SANTA CLARA, Calif. — The San Francisco 49ers and the Dallas Cowboys, two of the N.F.L.’s most popular franchises, had one of the league’s premier rivalries throughout the 1980 and ’90s.
The Cowboys won three Super Bowls in four years and the 49ers won four titles in the 1980s. Often, one team’s biggest obstacle to winning a championship was the other.
In meetings this week, 49ers Coach Kyle Shanahan, whose father, Mike, worked on the 49ers’ coaching staff from 1992 to 1994, said he showed the team film from some of the most memorable games in the rivalry. “Just so everyone has an idea of what Dallas and the Niners mean to people,” he said.
Sunday’s divisional-round playoff game featured dominant defenses, and the 49ers won, 19-12, after goading Dallas quarterback Dak Prescott into two costly first-half interceptions.
The first came on the Cowboys’ second possession of the game, as Prescott tried to find Michael Gallup for a pass that was picked off by Deommodore Lenoir. The 49ers’ Robbie Gould connected on a 26-yard field goal to put San Francisco ahead, 3-0.
Dallas retaliated with along scoring drive that culminated with Prescott’s 4-yard touchdown pass to tight end Dalton Schultz. Then the miscues continued for the Cowboys’ kicker, Brett Maher.
Maher set an N.F.L. record in the Cowboys’ win over the Buccaneers in the wild-card round by missing four extra-point attempts. Typically, that many missed kicks would mean the end of a kicker’s tenure with a team. Despite adding another kicker to the roster ahead of Sunday’s game, the Cowboys stuck with Maher, who had missed just three extra points in the regular season.
As Maher prepared to kick the extra point after Dallas’s first touchdown of the game, Cowboys fans stopped swinging their blue and white towels and seemed to hold their collective breath. The kick was blocked by 49ers defensive end Samson Ebukam.
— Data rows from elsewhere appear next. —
Estimated by a model fitted to DFT

Formula; Space group; Case; Method; Result
Si; Fd-3m; Cr_i [+1], diamond-cubic; estimated HSE06; migration energy 0.85 eV
GaN; -; Ag(i)^+2, wurtzite; ML-predicted r2SCAN; diffusion barrier 0.84 eV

Machine-learning estimates, not calculations

| Compound | Space group | Case | Theory | Result |
|---|---|---|---|---|
| 4H-SiC | - | chlorine incorporated on the carbon sublattice neighboring aluminum incorporated on the silicon sublattice | ML-HSE | binding energy of the complex (neutral pair from neutral constituents, positive = bound) 3.68 eV |
| wurtzite AlN | P63mc | Ca on Al's site next to Sn on Al's site | estimated HSE | binding energy of the complex (Ca_Al⁻ + Sn_Al⁺ → (Ca_Al-Sn_Al)⁰, positive = bound) 0.53 eV |
| zinc-blende CdTe | F-43m | Ag on Cd's site next to I on Te's site | ML-predicted HSE | binding energy of the complex (neutral pair from neutral constituents, positive = bound) 1.86 eV |
| α-Al₂O₃ | - | aluminum vacancy neighboring iron incorporated on the aluminum sublattice | ML-HSE | binding energy of the complex (neutral pair from neutral constituents, positive = bound) 1.02 eV |
| rock-salt MgO | - | antimony incorporated on the magnesium sublattice neighboring lithium incorporated on the magnesium sublattice | surrogate HSE | binding energy of the complex (Li_Mg⁻ + Sb_Mg³⁺ → (Li_Mg-Sb_Mg)²⁺, positive = bound) 1.36 eV |
| anatase (TiO₂) | - | molybdenum incorporated on the titanium sublattice neighboring hafnium incorporated on the titanium sublattice | ML-estimated HSE | binding energy of the complex (Hf_Ti⁰ + Mo_Ti⁺ → (Hf_Ti-Mo_Ti)⁺, positive = bound) -0.01 eV |
| cubic Y₂O₃ | - | zinc incorporated on the yttrium sublattice neighboring hafnium incorporated on the yttrium sublattice | ML-predicted HSE | binding energy of the complex (Hf_Y⁰ + Zn_Y³⁻ → (Hf_Y-Zn_Y)³⁻, positive = bound) 0.48 eV |
| c-Si | - | magnesium at a substitutional site neighboring silver at a substitutional site | surrogate HSE | binding energy of the complex (Ag_Si⁺ + Mg_Si⁰ → (Ag_Si-Mg_Si)⁺, positive = bound) 2.08 eV |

Estimates for ideal, clean interfaces

WTe₂(001) deposited on HfSi₂(010)
functional: ML-predicted r2SCAN+rVV10
W_sep: 1.33 J/m²

CaTi₂O₄(010) deposited on Hf(101̄0)
functional: ML-predicted r2SCAN+rVV10
W_sep: 3.36 J/m²

NdPt₂(110) deposited on Ni(110)
functional: ML-predicted r2SCAN+rVV10
W_sep: 3.51 J/m²

AlF₃(011̄2) with a Zr(0001) overlayer
functional: ML-predicted r2SCAN+rVV10
remark: this method failed a lab check: a work of adhesion's change between two substrates
W_sep: 1.17 J/m²

P63mc BeO(0001)B on F-43m CdTe(111)B
functional: ML-predicted r2SCAN+rVV10
W_sep: 0.63 J/m²

Ni(111) deposited on Cu(100)
functional: ML-predicted r2SCAN+rVV10
W_sep: 3.74 J/m²

Cu₂CdSnS₄(001) deposited on LiOH(001)
functional: ML-predicted r2SCAN+rVV10
W_sep: 0.24 J/m²

Ga₂Se₃(010) deposited on MoO₃(100)
functional: ML-predicted r2SCAN+rVV10
W_sep: 0.29 J/m²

Estimates for ideal, clean interfaces

* Ni(001) on IrO$_2$(101): ML-predicted r2SCAN+rVV10 (remark: this method has passed no lab check, and failed one on pairs that react) work of separation 3.47 J/m²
Estimates only: a machine-learned model predicted what each named method would give, and no value below is a calculation or measurement. Some random noise has been added.

We report the estimated r2SCAN+rVV10 relaxed separation work for Ru(0001) bonded to rutile-type TiO2(110) with an amount of S equivalent to 0.42 ML in between (remark: this method failed a lab check: a work of adhesion's change between two substrates) as about 0.6 J/m².
Estimated r2SCAN puts the relaxed work of separation (impurity left on the energetically preferred surface) for CoAl(110) on WSi-ended W5Si3(110) (W5Si3 structure) with 0.46 ML of Cl trapped beneath the film (remark: not checked against measurements) at 0.2 J/m2.
For reference, the estimated r2SCAN+rVV10 film-substrate work of separation (including relaxation, with the impurity remaining on the surface where it is more stable) for an overlayer of Ag(001) on TiSi2(111) (C49 structure) with 4.9 F atoms per square nanometre at the buried interface (remark: this method has passed no lab check, and failed one on pairs that react) is about 0.9 J/m².
Our estimated r2SCAN+rVV10 estimate of the work of separation (relaxed, with the impurity staying on whichever surface gives the lower energy) for the In(101)/TiSi-ended Mn5Si3-type Ti5Si3(10-11) stack with 5.7e14 atoms/cm² of S between the layers (remark: this method has passed no lab check, and failed one on pairs that react) is 0.8 J/m2.
According to estimated r2SCAN, the work of adhesion (energy per area to part the interface into relaxed surfaces, leaving the impurity where the energy is lower) for Sn(100) in contact with Co2Si-type Ni2Si(210) across an interface containing B at a dose of 1.2e15 cm^-2 (remark: not checked against measurements) equals about 1.0 J/m².
Estimated r2SCAN | Ag(111) on W-ended WC(0001) (tungsten carbide structure) with 1/4 ML of B between them (remark: not checked against measurements) | relaxed separation work (lower of the values for leaving the impurity on the film or on the substrate) | 2.6 J/m2

Surrogate-model predictions

Compound & Functional & Remark & Work per unit area to separate the interface into two free surfaces [J m-2] \\
\hline
NbSe2(0001)/AlSb(111)B interface & estimated r²SCAN+rVV10 & this method failed a lab check: work of separation & 0.5 \\
Cu(100)/ZrIr3(100) interface & estimated r²SCAN+rVV10 & - & 4.08 \\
Surrogate-model predictions

AuSn4(001) (Ccce) on top of GaSe(0001) (P63/mmc) was studied in estimated r2SCAN+rVV10 (remark: this method failed a lab check: work of separation), where its W_sep equals 0.3 J/m^2.
Ta2N(0001) (P-31m) on top of MgCl2(0001) (P-3m1) was studied in estimated r2SCAN+rVV10 (remark: this method failed a lab check: work of separation), where its W_sep equals 0.2 J/m^2.
Within estimated r2SCAN+rVV10, IrSi(011) (Pnma) on top of TiO2(101) (P42/mnm) (remark: this method failed a lab check: work of separation) is found to have a W_sep of 1.4 J/m^2.
Ti5Si4(100) (P41212) on top of Dy(10-11) (P63/mmc) was studied in estimated r2SCAN+rVV10, where its W_sep equals 2.9 J/m^2.
Within estimated r2SCAN+rVV10, Cu(001) on LiGaO2(100) (β-NaFeO2 structure) (remark: this method failed a lab check: a work of adhesion's change between two substrates) is found to have a W_sep of 1.8 J/m^2.
MoO2(100) (P42/mnm) on top of NiF2(110) (P42/mnm) was studied in estimated r2SCAN+rVV10 (remark: this method failed a lab check: work of separation), where its W_sep equals 1.2 J/m^2.
Within estimated r2SCAN+rVV10, a Sr(111)/CaF2(111) stack (remark: this method failed a lab check: a work of adhesion's change between two substrates) is found to have a W_sep of 0.3 J/m^2.
NbB2(0001) (P6/mmm) on top of Zr(0001) (P63/mmc) was studied in estimated r2SCAN+rVV10, where its W_sep equals 7.5 J/m^2.
Within estimated r2SCAN+rVV10, Pt(100) (Fm-3m) on top of CuRhO2(01-12) (R-3m) (remark: this method failed a lab check: work of separation) is found to have a W_sep of 2.5 J/m^2.
Within estimated r2SCAN+rVV10, YAg(111) (Pm-3m) on top of WB2(0001) (P63/mmc) is found to have a W_sep of 3.2 J/m^2.
Within estimated r2SCAN+rVV10, Sb2Se3(100) (Pnma) on top of CuCrO2(1-102) (R-3m) is found to have a W_sep of 0.5 J/m^2.
Within estimated r2SCAN+rVV10, WSe2(0001) (P63/mmc) on top of BaSnF6(11-20) (R-3) is found to have a W_sep of 0.3 J/m^2.
Within estimated r2SCAN+rVV10, NiGe(101) (Pnma) on top of PtTe(0001) (R-3m) is found to have a W_sep of 1.4 J/m^2.
Within estimated r2SCAN+rVV10, BaTe3(100) (P-421m) on top of InP(110) (F-43m) is found to have a W_sep of 0.4 J/m^2.
In(001) (I4/mmm) on top of NbN(10-12) (P-6m2) was studied in estimated r2SCAN+rVV10, where its W_sep equals 2.6 J/m^2.
Within estimated r2SCAN+rVV10, PtCoO2(01-12) (R-3m) on top of InN(11-20) (P63mc) (remark: this method failed a lab check: work of separation) is found to have a W_sep of 1.9 J/m^2.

Estimates for ideal, clean interfaces

[ML-predicted r2SCAN+rVV10] P213 RuSi(100) on Pm-3m Ca3BiN(110): separation work = 1.64 J m⁻²
[ML-predicted r2SCAN+rVV10] P63/mmc Cd(0001) on Pm-3m YPd3(100): separation work = 2.66 J m⁻²
[ML-predicted r2SCAN+rVV10] P63/mmc Pt2Si3(10-10) on P63/mmc Os(10-10): separation work = 3.82 J m⁻²
[ML-predicted r2SCAN+rVV10] I-4 Ni3P(101) on Pm-3m TmAu(111): separation work = 3.13 J m⁻²
[ML-predicted r2SCAN+rVV10] P4/mmm MnPt(001) on Pm-3m SrHg(100): separation work = 2.61 J m⁻²
[ML-predicted r2SCAN+rVV10] C2/m Nb6C5(110) on Pm-3m TiIr3(100): separation work = 4.52 J m⁻²
[ML-predicted r2SCAN+rVV10] Pm-3m SrMg(110) on P213 PtAl(110): separation work = 2.6 J m⁻²
[ML-predicted r2SCAN+rVV10] Pnma LaGaO3(100) on R-3c NdAlO3(10-14): separation work = 3.3 J m⁻²
[ML-predicted r2SCAN+rVV10] Pnnm Pd2B(010) on R-3m YOF(0001) (remark: this method failed a lab check: work of separation): separation work = 0.52 J m⁻²
[ML-predicted r2SCAN+rVV10] I4/mcm W2B(101) on R-3m Ca2AsI(10-14) (remark: this method failed a lab check: work of separation): separation work = 1.67 J m⁻²
[ML-predicted r2SCAN+rVV10] P63/mcm Hf5Si3(0001) on Pm-3m ZrIr3(100): separation work = 5.32 J m⁻²
[ML-predicted r2SCAN+rVV10] P63/mcm Ti5Si3(10-10) on P4/nmm ZrSiSe(001): separation work = 2.27 J m⁻²
[ML-predicted r2SCAN+rVV10] Pm-3m Cu3Au(110) on Fd-3m HfW2(111): separation work = 4.33 J m⁻²
[ML-predicted r2SCAN+rVV10] Im-3m Cs(110) on I-42d CuAlS2(110) (remark: this method failed a lab check: work of separation): separation work = 0.8 J m⁻²
[ML-predicted r2SCAN+rVV10] film of Ir(111) on VSi2(0001) (remark: this method has passed no lab check, and failed one on pairs that react): ideal work of separation (W_sep) = 5 J m⁻²
[ML-predicted r2SCAN+rVV10] P4/mmm CuAu(110) on P21/m Ta2Se3(10-1): separation work = 0.91 J m⁻²
[ML-predicted r2SCAN+rVV10] Pnnm PtGe2(010) on I-42d AgGaS2(101) (remark: this method failed a lab check: work of separation): separation work = 1.03 J m⁻²
[ML-predicted r2SCAN+rVV10] R-3m PtTe(0001) on Fd-3m NdMg2(111): separation work = 1.94 J m⁻²
[ML-predicted r2SCAN+rVV10] P63/mmc Pt2Si3(0001) on Amm2 La4O4Se3(100) (remark: this method failed a lab check: work of separation): separation work = 1.09 J m⁻²
[ML-predicted r2SCAN+rVV10] I4/mcm Hf2Si(101) on Cmcm SrSn(010): separation work = 1.26 J m⁻²
[ML-predicted r2SCAN+rVV10] I4/m Hf5Te4(100) on Pnma Cr3C2(001): separation work = 1.94 J m⁻²
[ML-predicted r2SCAN+rVV10] R-3m HgIn(10-14) on P21/c Co2Al9(001): separation work = 1.74 J m⁻²
[ML-predicted r2SCAN+rVV10] P63/mmc BaAgP(11-20) on Pnma GeSe(100): separation work = 0.81 J m⁻²
[ML-predicted r2SCAN+rVV10] Pnma GeSe(100) on R-3m NaHoS2(10-11): separation work = 0.41 J m⁻²
[ML-predicted r2SCAN+rVV10] Fm-3m Rh(110) on I4mm BaSrTi2O6(100) [perovskite (110)] (remark: this method failed a lab check: work of separation): separation work = 1.71 J m⁻²
[ML-predicted r2SCAN+rVV10] P63/mmc Ti2GaN(0001) on Fd-3m ZnAl2O4(111) (remark: this method failed a lab check: work of separation): separation work = 3.57 J m⁻²
[ML-predicted r2SCAN+rVV10] Fm-3m LaH2(111) on R-3m TlBiS2(0001) (remark: this method failed a lab check: work of separation): separation work = 0.67 J m⁻²
[ML-predicted r2SCAN+rVV10] Pm-3m Sc3InN(100) on Pm-3m RuAl(100): separation work = 4.28 J m⁻²
[ML-predicted r2SCAN+rVV10] Pm-3m Ti3AlC(110) on Immm Sr2PdO3(001) (remark: this method failed a lab check: work of separation): separation work = 3.09 J m⁻²
[ML-predicted r2SCAN+rVV10] P-3m1 HfTe2(0001) on C2/m Ni3Sn4(100): separation work = 1.09 J m⁻²
[ML-predicted r2SCAN+rVV10] Fm-3m Pd(111) on Pm-3m Cu3Au(111): separation work = 3.77 J m⁻²
[ML-predicted r2SCAN+rVV10] Fm-3m Pt(100) on Fdd2 PdF4(010) (remark: this method failed a lab check: work of separation): separation work = 1.97 J m⁻²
Rough figures, taken from calculations and perturbed at random

At the approximate HSE06 level, the B_C-Si_C complex in 4H-SiC shows a binding energy with the Fermi level at the valence band's top of 1.3 eV. At the approximate HSE06 level, P on In's site next to Si on In's site in cubic InP (space group F-43m) shows a binding energy of the complex formed via P_In(+1) + Si_In(+1) → P_In–Si_In(+2) of -0.14 eV. At the approximate HSE06 level, the In_Hf-Sc_Hf complex in monoclinic HfO2 (space group P21/c) shows a reaction energy gain for In_Hf(0) + Sc_Hf(0) → In_Hf–Sc_Hf(0) of 0.67 eV. At the approximate HSE06 level, Ca on Ga's site next to Ti on Ga's site in β-Ga2O3 shows a binding energy, neutral complex from neutral partners of 3.5 eV. According to approximate HSE06, the As_Ge-Sb_Ge pair in germanium has a fixed-charge binding energy for As_Ge(+1) + Sb_Ge(+1) + 2 e⁻ → As_Ge–Sb_Ge(0) of 0.21 eV. At the approximate HSE06 level, interstitial H with the C vacancy as its nearest neighbour in C (space group Fd-3m) shows a binding energy (positive if they attract) (v_C(0) + H_i(+1) → v_C–H_i(+1)) of 4.95 eV. According to approximate HSE06, Sn on the Ga site paired with a W atom occupying an In site in InGaZnO4 (space group P2/m) (an ordered alloy) (remark: Sn_Ga–W_In(+4) can rearrange into a lower defect; Sn_Ga–W_In(+4) may not be converged; W_In(+3) may not be converged) has a stabilization energy of the pair in Sn_Ga(+1) + W_In(+3) → Sn_Ga–W_In(+4) of -0.48 eV. At the approximate HSE06 level, the Zn-on-Ga substitution adjacent to Zn occupying one Ga site in zinc-blende GaP (space group F-43m) shows an association energy for Zn_Ga(-1) + Zn_Ga(-1) → Zn_Ga–Zn_Ga(-2) of -0.02 eV.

Surrogate-model predictions

| Compound | Theory | Remark | Work of separation [J m-2] |
|---|---|---|---|
| Fm-3m Co2FeAl(110) on Pca21 HfO2(110) | ML-r²SCAN+rVV10 | this method failed a lab check: work of separation | 1.89 |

Estimated by a model fitted to DFT

ML-r²SCAN+rVV10 run on SrHfO3 (010) (Pnma) on top of ZnIn2Se4 (100) (I-4) finished: work of separation = 0.4 J/m²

Provenance: each value below was estimated by a machine-learned model emulating the named method, and none was calculated or measured. Some random noise has been added.

Next is the complex formed when Ti at an interstitial site joins a monovacancy with three As substituted in its first shell in diamond cubic Si (Fd-3m), where surrogate DFT-HSE06 puts the attachment energy (one extra neutral interstitial joining a neutral cluster, positive if bound) at 2.21 eV.
Property: pair binding energy (energy released on pairing) for neutral defects; system: the complex formed by a Li substitutional and a C substitutional in diamond-cubic Ge (Fd-3m, cubic); surrogate DFT-HSE06 value: 1.12 eV.
For Si containing the Mo_i defect attached to a cluster of three Ge substituted next to a vacancy, the surrogate DFT-HSE06 incremental binding energy (separate cluster and interstitial minus the combined complex, all neutral) is about 2.6 eV.
Evaluating the association energy for neutral pair from neutral constituents (positive = bound) for Mg on Ge's site next to interstitial O in diamond-cubic Ge (Fd-3m) with surrogate DFT-HSE06 gives 1.12 eV.
Property: binding energy (neutral defects, > 0 is attractive); system: the Zn_{i}–Sr_{Si} pair in zinc-blende Si0.5Ge0.5 (F-43m, modeled as an ordered alloy); surrogate DFT-HSE06 value: 2.66 eV.
Note that the surrogate DFT-r2SCAN bulk-to-interface segregation energy for N on a host lattice site located at the Si(110)/Be boundary (remark: an idealized interface) is -2.6 eV.
With exchange and correlation described by surrogate DFT-HSE06, the binding energy (positive if they attract) (between neutral defects) for a F substitutional on O next to a Si substitutional on Ga in beta-gallia is about 0.00 eV.
Note on the interface between Bi(0001) and Mo-terminated rhombohedral MoB2-structured MoB2(0001) containing Cr at 1.43 monolayer coverage (remark: this method has passed no lab check, and failed one on pairs that react): work of separation (relaxed separated slabs minus the joined interface, per unit area, with the impurity on its preferred side) with surrogate r2SCAN+rVV10 is 2.78 J/m².
The best-site segregation energy (interface minus semiconductor interior) for substitutional Sn at the interface that Ge(110) forms with YSi (remark: an idealized interface), according to surrogate DFT-r2SCAN, is -0.3 eV.
For a system consisting of the complex formed when an extra Nb atom between lattice sites joins a cluster of four Sn substituted next to a vacancy in diamond cubic Si (Fd-3m) (remark: all defects neutral), the surrogate DFT-HSE06 interstitial-to-cluster binding energy is about 1.6 eV.
Estimated relaxed work of separation for Sn(100) on W5Si3-structured Mo5Si3(101) with Cl at 1.17 monolayer coverage where the two meet (remark: this method has passed no lab check, and failed one on pairs that react) (surrogate r2SCAN+rVV10): 1.09 J/m².
With exchange and correlation described by surrogate DFT-r2SCAN, the relaxed adhesion energy (work per area to split the interface, minimized over which surface keeps the impurity) for a film of Sn(100) on ZrO2(210) (polar orthorhombic hafnia type) with H at 7.8 atoms per nm² at the interface (remark: not checked against measurements) is 0.35 J/m².
In this work, the binding energy Eb for neutral pair from neutral constituents (positive if bound) for a complex of niobium at the germanium position and antimony at the silicon position in zinc-blende SiGe (#216, long-range-ordered alloy) at the surrogate DFT-HSE06 level is 1.2 eV.
Estimated by a model fitted to DFT

At the surrogate r²SCAN+rVV10 level, Ag(111) on top of ilmenite-type MgTiO3(10−14) (remark: this method failed a lab check: a work of adhesion's change between two substrates) shows a work of separation of 0.7 J/m².
According to surrogate r²SCAN+rVV10, hexagonal NbSi2(10-11) with an orthorhombic Mo2C(010) overlayer has a work of separation of 4.29 J/m².
At the surrogate r²SCAN+rVV10 level, P-62m TaN(10-10) on Pnnm FeP2(010) (remark: this method failed a lab check: work of separation) shows a work of separation of 2.81 J/m².
At the surrogate r²SCAN+rVV10 level, CrB-type NiB(010) with a D03-ordered Fe3Al(110) overlayer shows a work of separation of 3.83 J/m².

Estimates for ideal, clean interfaces

orthorhombic NiSb2 (110) with a hexagonal Hf5Al3N (10-10) overlayer / estimated r²SCAN+rVV10 / work of separation W_sep 2.87 J m-2
Ti-terminated Ti2AlC (0001)/Ru (0001) interface / estimated r²SCAN+rVV10 (remark: this method has passed no lab check, and failed one on pairs that react) / work of separation W_sep 5.64 J m-2
tetragonal PbTiO3 (210) with a rhombohedral RbLuS2 (10-14) overlayer / estimated r²SCAN+rVV10 / work of separation W_sep 1.5 J m-2
cubic ThO2 (110) with a hexagonal NbN (10-10) overlayer / estimated r²SCAN+rVV10 (remark: this method failed a lab check: work of separation) / work of separation W_sep 0.92 J m-2
hexagonal SrIn2P2 (0001) with a cubic VN (100) overlayer / estimated r²SCAN+rVV10 (remark: this method failed a lab check: work of separation) / work of separation W_sep 1.38 J m-2
P63/mmc Ru2B3(10-12) on I41/amd ZrSiO4(110) / estimated r²SCAN+rVV10 (remark: this method failed a lab check: work of separation) / work of separation W_sep 1.17 J m-2
orthorhombic Ag2BaSnSe4 (001) with a cubic ThN (100) overlayer / estimated r²SCAN+rVV10 (remark: this method failed a lab check: work of separation) / work of separation W_sep 1.59 J m-2
hexagonal LiPd (10-11) with a cubic ScRh3 (111) overlayer / estimated r²SCAN+rVV10 / work of separation W_sep 3 J m-2
orthorhombic TlAgTe (101) with a cubic PrB6 (111) overlayer / estimated r²SCAN+rVV10 (remark: this method failed a lab check: work of separation) / work of separation W_sep 0.66 J m-2
trigonal Li2CeP2 (0001) with an orthorhombic MoGe2 (001) overlayer / estimated r²SCAN+rVV10 (remark: this method failed a lab check: work of separation) / work of separation W_sep 1.53 J m-2
orthorhombic YAlO3 (110) with a cubic LaB6 (111) overlayer / estimated r²SCAN+rVV10 (remark: this method failed a lab check: work of separation) / work of separation W_sep 1.13 J m-2
SiO2 (101) (P43212) with a cubic TbMg (100) overlayer / estimated r²SCAN+rVV10 (remark: this method failed a lab check: work of separation) / work of separation W_sep 3.16 J m-2
P63/mmc Hf(0001) on Cmcm ZrSi(111) / estimated r²SCAN+rVV10 / work of separation W_sep 3.29 J m-2
hexagonal Mg (0001) with a cubic Ag (100) overlayer / estimated r²SCAN+rVV10 / work of separation W_sep 1.87 J m-2
hexagonal Re (0001) with a cubic LuMg (110) overlayer / estimated r²SCAN+rVV10 / work of separation W_sep 3.66 J m-2
P3121 Te(10-10) on P42/mnm FeGa3(101) / estimated r²SCAN+rVV10 / work of separation W_sep 1.69 J m-2
Fm-3m ThSe(100) on P42/mnm CrO2(100) / estimated r²SCAN+rVV10 / work of separation W_sep 3.21 J m-2
cubic K2S (111) with a hexagonal V2AlC (0001) overlayer / estimated r²SCAN+rVV10 (remark: this method failed a lab check: work of separation) / work of separation W_sep 0.52 J m-2
Pm-3m ErMg(110) on P42/mnm TiO2(110) / estimated r²SCAN+rVV10 (remark: this method failed a lab check: work of separation) / work of separation W_sep 2.88 J m-2
orthorhombic Bi2GeO5 (100) with a cubic PdCu3 (110) overlayer / estimated r²SCAN+rVV10 (remark: this method failed a lab check: work of separation) / work of separation W_sep 1.4 J m-2
tetragonal NbGa3 (101) with a tetragonal TaO2 (100) overlayer / estimated r²SCAN+rVV10 / work of separation W_sep 2.01 J m-2
tetragonal NbRu (101) with a cubic Pt (100) overlayer / estimated r²SCAN+rVV10 / work of separation W_sep 5.47 J m-2
cubic HoTl (110) with an orthorhombic TiGe2 (111) overlayer / estimated r²SCAN+rVV10 / work of separation W_sep 2.04 J m-2
cubic ThRh3 (100) with a cubic CoSi (100) overlayer / estimated r²SCAN+rVV10 / work of separation W_sep 4.57 J m-2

The block kept the Cowboys’ lead within a field goal at 6-3.
Maher made his next two field goal attempts but they weren’t enough to keep Dallas apace in a game where points were hard to come by.
Throughout the season, the Cowboys had been buoyed by a great defense and had to live with whichever version of Prescott would show up on game day. He could gash defenses quickly as against the Buccaneers, when he threw for 305 yards and four touchdowns. Or Prescott could look like a confused player who made poor decisions, like when he finished with 128 passing yards, one touchdown and one interception in the regular-season finale against the Commanders.
On Sunday, the Cowboys got the latter version of Prescott. The stout Cowboys defense held the 49ers to a field goal after each turnover.
For the 49ers, it was the first game in which quarterback Brock Purdy, the last pick in the 2022 draft, looked flustered. The Cowboys’ pass rush consistently pressured Purdy, who was sacked twice. He missed several throws, including a few that should have been intercepted had they not been dropped.
But the team’s star-studded supporting cast and Shanahan’s play-calling did just enough against a Cowboys defense that made the 49ers struggle to gain yards in ways they hadn’t on their 10-game winning streak to close the regular season.
The 49ers will make their second straight appearance in an N.F.C. championship game and their third in the last four seasons when they face the top-seeded Philadelphia Eagles next Sunday.